It should be said that Labour haven't had a good campaign in the light of their ambitions, but they will increase their vote and their seats. With a different strategy they could have done better yet.
Fianna Fáil probably had as good an election as they could have. In the last leadership debate, Micheál Martin was on the attack, and probably turned people off by talking over the other leaders, but it made clear that FF needs to consolidate its core vote. It seems to be around the 14-16% mark, which means that it's disasterous, but there was little that could be done about that after its record in government.

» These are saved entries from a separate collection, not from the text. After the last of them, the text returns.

Relaxed structures from a DFT study of Te on Nb's site in Nb (Im-3m)

They can include metastable forms and reference structures, such as a clean host or a free molecule. Learned potentials proposed many of the starting structures, and made any amorphous part.

A periodic cell (Nb215Te), relaxed in r2SCAN:
216
Lattice="-9.9131 9.9131 9.9131 9.9131 -9.9131 9.9131 9.9131 9.9131 -9.9131" pbc="T T T"
Nb 8.223 8.223 -8.223
Nb 6.585 6.585 -6.585
Nb 9.913 6.603 -6.603
Nb 6.603 9.913 -6.603
Nb 4.957 4.957 -4.957
Nb 8.263 4.955 -4.955
Nb 11.563 4.955 -4.955
Nb 4.955 8.263 -4.955
Nb 8.265 8.265 -4.961
Nb 4.955 11.563 -4.955
Nb 3.328 3.328 -3.328
Nb 6.614 3.3 -3.3
Nb 9.913 3.303 -3.303
Nb 13.212 3.3 -3.3
Nb 3.3 6.614 -3.3
Nb 6.613 6.613 -3.299
Nb 9.913 6.609 -3.303
Nb 3.303 9.913 -3.303
Nb 6.609 9.913 -3.303
Nb 3.3 13.212 -3.3
Nb 1.69 1.69 -1.69
Nb 8.259 1.653 -1.653
Nb 11.567 1.653 -1.653
Nb 4.958 4.958 -1.65
Nb 8.262 4.957 -1.651
Nb 11.564 4.957 -1.651
Nb 1.653 8.259 -1.653
Nb 4.957 8.262 -1.651
Nb 8.261 8.261 -1.654
Nb 1.653 11.567 -1.653
Nb 4.957 11.564 -1.651
Nb 4.952 1.648 -1.648
Nb 14.875 1.648 -1.648
Nb 1.648 4.952 -1.648
Nb 1.648 14.875 -1.648
Te 0 0 0
Nb 3.3 0 0
Nb 6.616 0 0
Nb 9.913 0 0
Nb 13.21 0 0
Nb 16.527 0 0
Nb 0 3.3 0
Nb 3.31 3.31 0
Nb 6.61 3.304 0
Nb 9.913 3.305 0
Nb 13.216 3.304 0
Nb 0 6.616 0
Nb 3.304 6.61 0
Nb 6.61 6.61 0
Nb 9.913 6.608 0
Nb 0 9.913 0
Nb 3.305 9.913 0
Nb 6.608 9.913 0
Nb 0 13.21 0
Nb 3.304 13.216 0
Nb 0 16.527 0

Sinn Féin and the ULA seemed to have done well for themselves with their messages of withdrawing from the IMF-EU bailout and insistuting a socialist economy with nationalised banks respectively. They will still be small parties, but it shows a fragmentation of the left, and it probably attracted support away from Labour.
The Greens look like they might be wiped out. I agree with Jason O'Mahony that this would be a pity, since they actually tried to achieve - and did achieve - some of their manifesto promises. that's not to say that they don't deserve punishment, but a wipe-out is a bit disproportionate in my opinion.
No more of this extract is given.